Crest pumps deliver pumps that are mounted on a base plate and are pre-aligned at the factory to ensure that the pump stays properly aligned and protected.
Pumping solids / abrasive in the wrong pump
Pumping solids or abrasives in a pump that is not set to deal with viscous media or solids can clog and break the pump. If the pump is improperly selected for the application at hand, expect to see a shortened life on nearly all components (casing, impeller, stuffing box, etc). We would advise that you consult the pump manufacturer - pumps can be designed to fit the exact specification of your application.
Wrong chemicals for the pump
Pumps are designed for specific chemicals using the most efficiency, safe and reliable materials for the desired application.
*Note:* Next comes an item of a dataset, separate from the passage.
1309, "symmetry": "B2", "area_percent_of_strongest": 2, "kinetic_energy_and_motion": "B 73%, O 27%; stretches B–O antisymmetrically"}, {"frequency_cm-1": 1311, "symmetry": "B1", "area_percent_of_strongest": "<1", "kinetic_energy_and_motion": "B 74%, O 26%; stretches B–O antisymmetrically"}, {"frequency_cm-1": 1333, "symmetry": "A", "area_percent_of_strongest": 28, "kinetic_energy_and_motion": "B 73%, O 27%; stretches B–O antisymmetrically"}, {"frequency_cm-1": 1351, "symmetry": "B1", "area_percent_of_strongest": 2, "kinetic_energy_and_motion": "B 72%, O 28%; stretches B–O antisymmetrically"}, {"frequency_cm-1": 1360, "symmetry": "B3", "area_percent_of_strongest": "<1", "kinetic_energy_and_motion": "B 72%, O 28%; stretches B–O antisymmetrically"}, {"frequency_cm-1": 1392, "symmetry": "B2", "area_percent_of_strongest": 3, "kinetic_energy_and_motion": "B 71%, O 29%; stretches B–O antisymmetrically"}], "optical_modes_by_where_symmetry_allows_them": {"Raman": "33A", "Raman and infrared": "32B1 + 32B2 + 32B3"}, "mean_electronic_permittivity": 3.06}, "structure": {"cell": {"a": 4.922, "b": 9.307, "c": 12.131}, "sites": [["Ba", "4a", 0.0306, 0.1047, 0.271], ["Zn", "4a", 0.0473, 0.1302, 0.6052], ["Zn", "4a", 0.0497, 0.3417, 0.0314], ["B", "4a", 0.0303, 0.166, 0.8337], ["B", "4a", 0.0598, 0.4105, 0.5067], ["O", "4a", 0.0372, 0.8342, 0.9054], ["O", "4a", 0.0867, 0.9386, 0.0861], ["O", "4a", 0.0997, 0.5932, 0.748], ["O", "4a", 0.1219, 0.7495, 0.5926], ["O", "4a", 0.1692, 0.5394, 0.0128], ["O", "4a", 0.1922, 0.8335, 0.3425]], "relaxed_in": "r²SCAN", "starting_structure": "a measured one from the Crystallography Open Database"}, "ground_state": {"method": "r²SCAN", "program": "dft", "energy_above_hull_meV_per_atom": 5, "magnetic_order": "none"}, "notes_on_the_results": {"notes": ["Its lines under 50 cm⁻¹ aren't counted among the strongest, in the shares or in the efficiencies. They lie close to the laser's own line, and their areas go nearly as the inverse square of an unsure frequency. As calculated, and in percent of the strongest line above 50 cm⁻¹, the area is 40 at 49 cm⁻¹.", "The line at 58 cm⁻¹ is 97% as strong as the strongest, so a small error could make them change places.", "In the vibration at 357 cm⁻¹, with the largest move of an atom taken as 0.1 Å, the first-order changes of length include −0.03 to +0.10 Å for Zn–O (1.93 to 1.97 Å long, and changing most at 1.94) and −0.07 to +0.02 Å for Ba–O (2.74 to 3.07 Å long, and changing most at 2.82).", "For the three strongest lines above 50 cm⁻¹, the sites with at least 15% of the kinetic energy are: O6 (42%) and O3 (23%) in the A line at 357 cm⁻¹; Ba (65%) in the A line at 58 cm⁻¹; O3 (21%) and O4 (19%) in the A line at 253 cm⁻¹. An element's sites are numbered in the structure's order.", "Polar modes are given at their transverse frequencies, with only the Raman area that is scattered within about 15 cm⁻¹ of those. Their longitudinal and oblique waves scatter at other frequencies, up to 1410 cm⁻¹, and are left out of the lines, the total and the shares."]}, "run_times": {"this_property": ["r²SCAN DFPT Γ-point phonons, permittivity and Born charges with their ground state (44 atoms, 16 k-points, further k-points of its own for the field's response): 2.5 min on 16 vCPUs (AMD EPYC).", "r²SCAN DFPT Raman tensors and χ⁽²⁾ with their ground state (44 atoms, 6 k-points, 48-point k-mesh for the density and further k-points of its own for the field's response): 4.2 min on 16 vCPUs (AMD EPYC).", "Together these used 1.8 vCPU-hours."]}}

If the pump is then used for a chemical that the pump was not built for, the corrosive properties of the new application can erode the insides of the pump causing immediate pump failure and a potential spillage, disrupting your process, production line and the area around the pump if there is a leakage.
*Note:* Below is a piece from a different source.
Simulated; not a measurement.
{"formula": "LuPtBi", "space_group": "F-43m", "property": "the elastic constants, and the bulk, shear and Young's moduli, in a hybrid", "method": {"name": "small strains in a hybrid, starting from the crystal as relaxed in PBE0", "program": "dft", "run_in": "PBE0", "as_run": ["The DFT code strained the relaxed crystal in PBE0. Its stresses are corrected for a coarse k-mesh by runs of r²SCAN. r²SCAN has next to no gap there, so a second coarse mesh checks that correction. With unscreened exchange a metal's shear constants may be further off."], "in_general": "The crystal is strained slightly along each independent direction, in the hybrid that relaxed it and its own magnetic order. Each cell's atoms are relaxed on a coarse k-mesh, and r²SCAN's change of stress on a fine one corrects for that, except in a magnetic or correlated insulator, or where a strain nearly closes r²SCAN's gap. The moduli are Hill's means at 0 K. The DFT code relaxes the crystal and each strained cell's atoms, and gives the stresses. Our own scripts combine them and fit the constants.", "caveats": ["Those differ slightly, which adds to the error of any difference between the runs, and can by itself fail a check."]}, "caution": "Some of these results are doubtful; see the notes after them.", "structure": {"cell": {"a": 6.619}, "sites": [["Lu", "4a", 0, 0, 0], ["Pt", "4c", 0.25, 0.25, 0.25], ["Bi", "4b", 0.5, 0.5, 0.5]], "relaxed_in": "PBE0", "starting_structure": "a calculated one from the Materials Project"}, "values": {"bulk_modulus_in_GPa": 104, "shear_modulus_in_GPa": 51, "Young's_modulus_in_GPa": 131}, "notes_on_the_results": {"notes": ["The DFT code strained the relaxed crystal in PBE0. Its stresses are corrected for a coarse k-mesh by runs of r²SCAN. r²SCAN has next to no gap there, so a second coarse mesh checks that correction. With unscreened exchange a metal's shear constants may be further off.", "Elastic constants in GPa (atoms relaxed under strains of about 2%): C₁₁ = 166, C₁₂ = 72.3, C₄₄ = 53.9.", "A polycrystal, by Hill's mean: bulk modulus 104 GPa, shear modulus 51.0 GPa, Young's modulus 131 GPa, Poisson's ratio 0.29.", "With 512 k-points on the coarse mesh in place of 343, the bulk and shear moduli are 103 and 50.8 GPa, and single strains' stiffnesses move by up to 1%.", "Held at PBE0's lattice and not its own, and with its atoms relaxed, r²SCAN gives a bulk modulus of 104 GPa and a shear modulus of 46.9 GPa."], "on_the_method": {"caveats": ["With 512 k-points on the coarse mesh in place of 343, the bulk and shear moduli are 103 and 50.8 GPa, and single strains' stiffnesses move by up to 1%."]}}, "run_times": {"this_calculation": ["r²SCAN relaxation in a fixed cell for the elastic constants (3 atoms, 16×16×16 k-mesh, 1 step): 18 s on 4 vCPUs (AMD EPYC).", "r²SCAN relaxation in a fixed cell for the elastic constants, 2 runs (3 atoms, 16×16×16 k-mesh): 2.2 min (4 steps) and 2.2 min (5 steps) on 16 vCPUs (Intel Xeon).", "PBE0 relaxation in a fixed cell for the elastic constants (3 atoms, 7×7×7 k-mesh, 2 steps): 41 s on 16 vCPUs (Intel Xeon).", "PBE0 relaxation in a fixed cell for the elastic constants (3 atoms, 7×7×7 k-mesh, 5 steps): 6.1 min on 16 vCPUs (AMD EPYC).", "r²SCAN single point for the elastic constants, 4 runs (3 atoms): from 7 s to 13 s (both of those: 7×7×7 k-mesh) on 4 vCPUs, summing to 38 s.", "r²SCAN single point for the elastic constants, 2 runs (3 atoms, 16×16×16 k-mesh): 49 to 84 s each on 4 vCPUs.", "PBE0 single point for the elastic constants (3 atoms, 8×8×8 k-mesh): 42 s on 16 vCPUs (Intel Xeon).", "PBE0 single point for the elastic constants (3 atoms, 8×8×8 k-mesh): 67 s on 16 vCPUs (AMD EPYC).", "Together these used 3.7 vCPU-hours."]}}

Consult our chemical compatibility table for our up-to-date advice on what pump materials are suitable for different applications
Operation at shut off
When the discharge valve is partially or completely closed to manually control flow, it causes 100% of the input energy to be destructive. This leads very quickly to a build up of pressure and pump failure. Consult the pump manufacturer on how to control or get the optimal head, flow or pressure.
Mechanical seal installation error
Improperly installing the mechanical seal will cause damage to the elastomers (O-rings) as well as a wide variety of other issues. Mechanical seals can be very sensitive as the faces are incredibly flat. Even a small amount of dirt or oil (even from fingerprints) can cause the faces to misalign.
Both mechanical seal and magnetic drive centrifugal pumps can suffer from running dry if the pump hasn't been designed to combat it.
Allowing the pump to dry run can lead to catastrophic pump failure (depending on circumstance). For a mechanical seal pump, running dry could lead to pump cavitation and therefore seal damage. The mechanical seal could also experience thermal shock and under the right conditions could shatter within 30 seconds.
With a mag-drive pump, the bearings and shaft can rise in temperature due to the absence of liquid lubrication and subsequently melt the plastic casing.